4E3. Solution: \[\begin{align} P(m,s|Y=y) &= \frac{P(\mu=m)P(\sigma=s)\mathcal{L}(Y=y|m,s)}{\int_{\mu}\int_{\sigma} P(m,s,y) \, d\sigma \, d\mu} \\ &=\frac{\mathcal{N}(m;0,10)\, Exp(s;1) \, \mathcal{N}(y;m,s)}{\iint_{\mathbb{R}^{+}\times\mathbb{R}}\mathcal{N}(\mu;0,10)\, Exp(\sigma;1) \, \mathcal{N}(y;\mu,\sigma) \, d\mu \, d\sigma} \end{align}\]
4E4. Solution: The line \(\mu_i = \alpha + \beta x_i\) is the linear model.

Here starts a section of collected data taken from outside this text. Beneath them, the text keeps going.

DFT results

With RPBE on r2SCAN+rVV10 geometries, we obtain for Al adatom on free-standing DV-graphene with 4 rim C atoms exchanged for N (remark: the same calculation in r2SCAN+rVV10 missed its lab check) an E_ads at the most favorable site, referenced to the isolated atom, positive for binding of 6.84 eV and an energy at the most stable site relative to an adatom on the pristine sheet of -6.19 eV.
With transition-state theory on r2SCAN+rVV10, we obtain for the reaction FC6H4NH2 → C6H5FN* + H* (by N-H scission, opening one of the surface's Si-O bonds) on methylated amorphous SiO2 as a model for SiOCH, with 2.8 Si–CH3 nm⁻² and 1.4 OH nm⁻² (1.45 nm² supercell, gas pressure 10 Pa) (remark: this method missed its lab check on sticking probabilities; one patch of a glass that a learned potential made; the product can fall back, so it assumes a further step that takes 1 s; the slab may have a lower form) a log10 of the net rate per site in s⁻¹ at 150 °C, ignoring competing reactions of -8.3, a log10 of the net rate per site in s⁻¹ at 250 °C, ignoring competing reactions of -9.2, a log10 of the net rate per site in s⁻¹ at 350 °C, ignoring competing reactions of -10.0 and a log10 of the net rate per site in s⁻¹ at 450 °C, ignoring competing reactions of -10.5.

According to r2SCAN meta-GGA, PtAu2 in C2/m (-1.2% uniaxial strain along [100]) has a lattice constant a of 8.961 Å, a lattice constant b of 4.079 Å, a lattice constant c of 5.746 Å, a density of 19.53 g/cm³, a mean distance to the nearest neighbour of 2.839 Å and a shortest distance from Au to its first shell of neighbours of 2.826 Å.
At the MS0 level, Hf2TaVS4Se4 in C2/m (remark: doubtful: it includes the strain energy of another functional's geometry) shows a formation energy of -1.16 eV/atom.
At the HSE06 hybrid DFT level, CuGaC4P3N in R3m shows a calculated band gap of 4.06 eV.
According to DFT (PBEsol), Cu2HgPbSSe3 in Cm has an elastic Debye temperature of 186.1 K.
At the DFT (PBEsol) level, V2MoSi in Ama2 (remark: without LO-TO splitting) shows a highest zone-center phonon frequency of 366 cm-1.
At the r2SCAN meta-GGA level, LiCd2InSe2S2 in Fmm2 (remark: without LO-TO splitting) shows a highest zone-center phonon frequency of 336 cm-1.
At the DFT-LDA level, Sn2Pb2STe2Se in Pm shows a volume of 28.4 Å³/atom.
At the r2SCAN meta-GGA level, HgBe3STe3 in Amm2 shows a volume of 23.4 Å³/atom.
At the r2SCAN meta-GGA level, Pb2SeTe in P4/nmm (+0.8% biaxial strain in the (001) plane) shows a volume of 32.7 Å³/atom.
At the DFT (PBEsol) level, Ag3Te2 in P4mm shows a bulk modulus of 55 GPa.
According to r2SCAN+SOC, Ta2Mo in Fmmm has a volume of 17.1 Å³/atom.
At the HISS level, MgTi2Rh in P4mm (at 6 GPa) shows a lowest optical phonon at the zone centre (negative if imaginary) of 175.5 cm⁻¹.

Task: estimate the r²SCAN result for Al<sub>3</sub>InP<sub>2</sub>Sb<sub>2</sub> in #160 (biaxial ε<sub>∥</sub> = +0.5%, (0001) plane).
Answer: lowest zone-center optical phonon frequency (negative if imaginary) 45.14 cm⁻¹

Q: What does HSE give for Ag<sub>3</sub>Fe<sub>3</sub>O<sub>4</sub> in #166 (remark: not the ground state)?
A: The volume is 17.1 Å³ per atom.

Q: What does DFT-LDA give for PtPd in P63/mmc?
A: The calculated bandgap energy is 0.00 eV.

Task: estimate the HSEsol result for Ti<sub>4</sub>CdZnO<sub>10</sub> in #38 (remark: doubtful).
Answer: CBM effective mass 1.41 m_0

Q: What does DD-RSH-CAM give for 4H-ZnS in #186 (P = 5 GPa)?
A: The calculated bandgap energy is 4.22 eV.
Experiment gives ZnS (4H, P63mc) at ambient pressure a band gap of 3.85 eV.

Q: What does HSE give for Cu<sub>4</sub>ZnNb in #216 (remark: without LO-TO splitting)?
A: The highest Γ-point phonon frequency is 356 cm⁻¹.

Q: What does HSE give for WMo<sub>2</sub>B<sub>6</sub> in #166 (remark: doubtful: the cells may differ in a second way, such as a distortion that only some of them made, so their differences needn't come from the stated change)?
A: The highest phonon frequency at q = 0 for the cell used in the calculation is 903.2 cm⁻¹.

Q: What does PET-OMat-S (machine-learned potential) give for stannite-type SnMnCu<sub>2</sub>S<sub>4</sub> (remark: without LO-TO splitting)?
A: The highest Γ-point phonon frequency is 317 cm⁻¹.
Computed values

MgHf2Au3 [P4/mmm], at 2.5 GPa
functional: DFT-PBEsol
volume: 18 Å³ per atom

WScN3 [P21/m]
functional: PET-OMAD-S (machine-learned potential)
volume: 14 Å³ per atom

AlTi2C [R3m]
functional: DFT-HSE06
volume: 14 Å³ per atom

AlInB2PAs3 [Cm]
functional: DFT-PBEsol
volume: 18 Å³ per atom

β-yttrium disilicate [C2/m], -1% biaxial strain parallel to (001)
functional: MACE-MPA-0 (machine-learned potential)
volume: 13 Å³ per atom
experiment: unstrained Y2Si2O7 (C2/m): volume 12.92 Å³/atom (280 K, diffraction)

Au2Nb5Hf [P-4m2]
functional: DFT-r2SCAN
volume: 18 Å³ per atom

CuPt2Mo [P4/mmm]
functional: HSE12s
volume: 14 Å³ per atom

Be6S5O [P31m], +1.6% biaxial strain parallel to (0001)
functional: r2SCAN+D3(BJ)
volume: 13 Å³ per atom

CuGaSe2 [P-4m2]
functional: DFT (LDA)
volume: 21 Å³ per atom
experiment: CuGaSe2 (I-42d): volume 21.76 Å³/atom (293 K, diffraction)

Al2GaTi3 [Cmmm]
functional: PET-OMAD-S (machine-learned potential)
volume: 16 Å³ per atom

Ti2Nb2Ru [R-3m]
functional: DFT-r2SCAN
volume: 16 Å³ per atom

tetragonal scheelite bismuth vanadate, +2% biaxial strain parallel to (001)
functional: MACE-MPA-0 (machine-learned potential)
volume: 13 Å³ per atom
experiment: unstrained BiVO4 (Pbcn): volume 13.51 Å³/atom (diffraction)

SnSSe [P63mc]
functional: DFT (LDA)
volume: 23 Å³ per atom

AlYLi2SeS3 [Pm]
functional: PET-OMat-S+D3(BJ) (machine-learned potential)
volume: 18 Å³ per atom

AlGa2Ir3 [P4/mmm]
functional: DFT-PBEsol
volume: 14 Å³ per atom

Zn2CdTe3 [Cc], -0.75% biaxial strain parallel to (001)
functional: DFT-r2SCAN
volume: 30 Å³ per atom

CdGe3C2 [P3m1], at 5 GPa
functional: WC
volume: 16 Å³ per atom

ZrSiC2 [P3m1], +1.2% biaxial strain parallel to (0001)
functional: DFT-r2SCAN
volume: 14 Å³ per atom

ordered Zn0.2Cd0.8Se [I-4]
functional: DFT-PBEsol
volume: 27 Å³ per atom

TaScCa2O6 [P4/mmm]
functional: SevenNet-0 (machine-learned potential)
volume: 13 Å³ per atom

ordered Cd0.5Zn0.5S0.75Se0.25 [P3m1]
functional: DFT-r2SCAN
volume: 23 Å³ per atom

Sn2TiS3Se3 [P3m1]
functional: HSE06+D3(BJ)
volume: 22 Å³ per atom

Hf2TaAu [P4/mmm]
functional: DFT-r2SCAN
volume: 20 Å³ per atom

cubic perovskite cesium cadmium chloride
functional: SCAN
volume: 29 Å³ per atom
experiment: volume 28.12 Å³/atom (diffraction)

4E5. Solution: There are 3 parameters in the posterior: \(\alpha, \beta, \sigma\). \(\mu\) is not a paramater since it is entirely determined by \(\alpha, \beta, x\).
4M1. Solution: Simulating from the prior and displaying the density of \(y_i\):
sim_size=1e4
set.seed(1234)
mu <- rnorm(sim_size, sd=10)
sigma <- rexp(sim_size)
ys <- rnorm(sim_size, mu, sigma)
dens(ys)4M2. Solution: Translating into a quap formula:
4M3. Solution: as a mathematical model: \[\begin{align} y_i &\sim \mathcal{N}(\mu_i, \sigma) \\ \mu_i &= \alpha + \beta\,x_i \\ \alpha &\sim \mathcal{N}(0,10) \\ \beta &\sim \mathcal{U}(0,1) \\ \sigma &\sim Exp(1) \end{align}\]
4M4. Solution: Let’s assume we’re working with high schoolers, so that we can expect a leveling out of height as we conclude our study: \[\begin{align} h_{ij} &\sim \mathcal{N}(\mu_{ij}, \sigma) \\ \mu_{ij} &= \alpha + \beta_1 y_j - \beta_2 y_j^2 \;\; (y_j \in \{1,2,3\}) \\ \alpha &\sim \mathcal{N}(100,10) \\ \beta_1 &\sim \mathcal{N}(0,10) \\ \beta_2 &\sim \text{lognormal}(0,1) \\ \sigma &\sim Exp(1) \end{align}\] Where \(h_{ij}\) is the height for student \(i\) at year \(j\) (\(y_j \in \{1,2,3\}\)) and while \(\mu_{ij}\) is indexed for each student and year, it’s clear that once \(\alpha, \beta_{1}, \beta_{2}, \sigma\) are chosen, \(\mu_{ij}\) is the same for each student, in a given year… So that’s not amazing. Better yet would be extra predictors like gender, or something that was auto-regressive, where \(\mu_{ij}\) involved \(h_{i(j-1)}\).
To get an idea of what our priors actually mean, let’s plot them:
Clearly, our priors are crap, given we have the ability for mu to have a negative slope.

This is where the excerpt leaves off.